The judge then pointed to several other instructive facts: Throughout argument of the matter in court, Bolliger did not claim that PB19 was used by Unit 11 or any other owners or tenants other than those associated with Unit 7; she did not provide a copy of the deed of sale in terms of which she had bought Unit 11 in 2016, but her counsel agreed that the court could ‘safely infer’ that the deed of sale did not identify any parking bay being linked with Unit 11. As the judge noted, if Bolliger had believed she was buying a flat which came with the right to the exclusive use of PB19, she would surely have asserted the right to use that parking bay as soon as she took occupation of Unit 11.
So how had it happened that PB19 ended up being for the exclusive use of Unit 7, given that it had started out, when units in the development were first sold, as being allocated to Unit 11?
The suspected transfer
The court speculated about a number of possibilities, and spelled out the primary contention of the applicants: they suggested that it was most probable that, at some stage before December 1984, the original owner of Unit 11 must have transferred her right to the exclusive use of PB19 to the owner of Unit 7, even though there is no record of this.
And, said the judge, while Bolliger did not disclose anything of the negotiations behind her purchase of Unit 11, ‘it is clear, from the fact that she did not lay claim to PB19 until April 2019, that nothing led her to believe that the owner of Unit 11 had the right to the exclusive use of a parking bay.’
The clear facts were, according to the court, that when the applicants and Bolliger bought their units in 2016, nobody (and this includes Bolliger herself) believed that PB19 was attached to Unit 11.

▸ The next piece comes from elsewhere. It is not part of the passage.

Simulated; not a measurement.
{"formula": "Fr2RbCuF6", "space_group": "Fm-3m", "property": "orbital make-up of the electronic states", "method": {"name": "r²SCAN, with Löwdin's projections of the states", "program": "our DFT code", "known_error": "In our tests on 61 crystals, our DFT code and VASP agreed within 0.05 eV on a centre and 1 point on a share nine times in ten, but another choice of orbitals often changes a share by 10 to 60% of itself, and typically moves a centre by 0.1 eV, or by 0.3 for an early metal's d and 0.7 for a metal's p."}, "notes": ["Our DFT code projects the states on free atoms' orbitals, made orthogonal by Löwdin's method, and our own script averages over energy, so counts and shares are approximate.", "A shell's centre is the mean energy of the middle 80% of its filled states, over all its element's atoms, and its marks are the means around their 10% and 90% points. Its count includes its share of the bonds, so a formally empty shell has one too.", "What a shell has below the lowest energy that is counted, as in the 2s bands of N, O and F, is left out, so its count can be short.", "Energies are from the valence-band top, and states are counted down to −12 eV, or −17 for Rb 4p. A shell may have gaps between its marks, so its centre is a mean and needn't be a level. Weight in a distant band can pull a mark far out, and the centre too.", "The shares of the highest filled and the lowest empty state are means over any states that are degenerate with them. Those within 0.3 eV can differ, since a flatter band nearby can outweigh that state.", "The rest of the states lies in shells that aren't named, such as most elements' outer s, or in no orbital, as between the atoms. Most metals' empty p shells aren't projected on, so their neighbours' counts and shares take in part of that weight.", "These states are calculated without spin–orbit coupling, which would split Rb 4p.", "The remaining notes are on the crystal's structure and ground state.", "Nearly all the compounds of Fr from which the hull is built are copies of like elements' compounds, so a missing competing phase is likelier than usual.", "r²SCAN can choose the wrong magnetic order, or give one to a crystal that really has none."], "caution": "The crystal's structure or ground state is in some doubt; see the notes after the results.", "structure": {"cell": {"a": 9.208}, "sites": [["Fr", "8c", 0.25, 0.25, 0.25], ["Rb", "4a", 0, 0, 0], ["Cu", "4b", 0.5, 0.5, 0.5], ["F", "24e", 0.2933, 0, 0]], "relaxed_in": "r²SCAN", "starting_structure": "a guess, made by putting other elements into another crystal's structure, with its cell estimated from like compounds, by learned potentials and a fit to DFT's volumes"}, "values": {"filled_shells": {"Rb 4p": {"electrons_per_atom": 6.0, "centre_eV": -7.71, "lower_mark_eV": -7.8, "upper_mark_eV": -6.9}, "Cu 3d": {"electrons_per_atom": 8.7, "centre_eV": -2.93, "lower_mark_eV": -5.0, "upper_mark_eV": -0.4}, "F 2p": {"electrons_per_atom": 5.7, "centre_eV": -1.5, "lower_mark_eV": -3.7, "upper_mark_eV": -0.5}}, "shares_within_0.3_eV_of_the_valence_band_top_percent": {"F 2p": 69, "Cu 3d": 27, "the rest": 3}, "shares_within_0.3_eV_of_the_conduction_band_bottom_percent": {"Cu 3d": 57, "F 2p": 40, "the rest": 3}, "shares_of_the_highest_filled_state_percent": {"F 2p": 70, "Cu 3d": 27, "the rest": 3}, "shares_of_the_lowest_empty_state_percent": {"Cu 3d": 57, "F 2p": 39, "the rest": 4}}, "ground_state": {"method": "r²SCAN", "program": "our DFT code", "energy_above_hull_meV_per_atom": 0, "magnetic_order": "antiferromagnetic"}, "notes_on_the_results": {"notes": ["The highest energy at which Rb 4p holds most of the states is −7.66 eV, and the next band begins 2.55 eV above that.", "The remaining notes are on the crystal's structure and ground state.", "Without a U, the gap in r²SCAN of a compound with moments on an open d shell can be several times too narrow."]}, "run_times": {"this_property": ["Our DFT code, r²SCAN single point with density of states (20 atoms, 5×5×5 k-mesh, 10×10×10 k-mesh for the density of states, spin-polarised): 41 s on 16 vCPUs (AMD EPYC)."]}}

Judge declares rightful ownership to Unit 7
From all the evidence, the judge therefore declared that the owner of Unit 11 did not hold the right to the exclusive use of PB19 and that Bolliger did not acquire or have the right to the exclusive use of PB19. Exclusive use of PB19 was allocated to the owner of Unit 7, and the applicants, as current owners of this unit, were entitled to exercise that right.
Judge Rogers then gave Bolliger a week to remove any vehicle that she or her tenant had parked in PB19 – and ordered her to pay the applicants’ legal costs.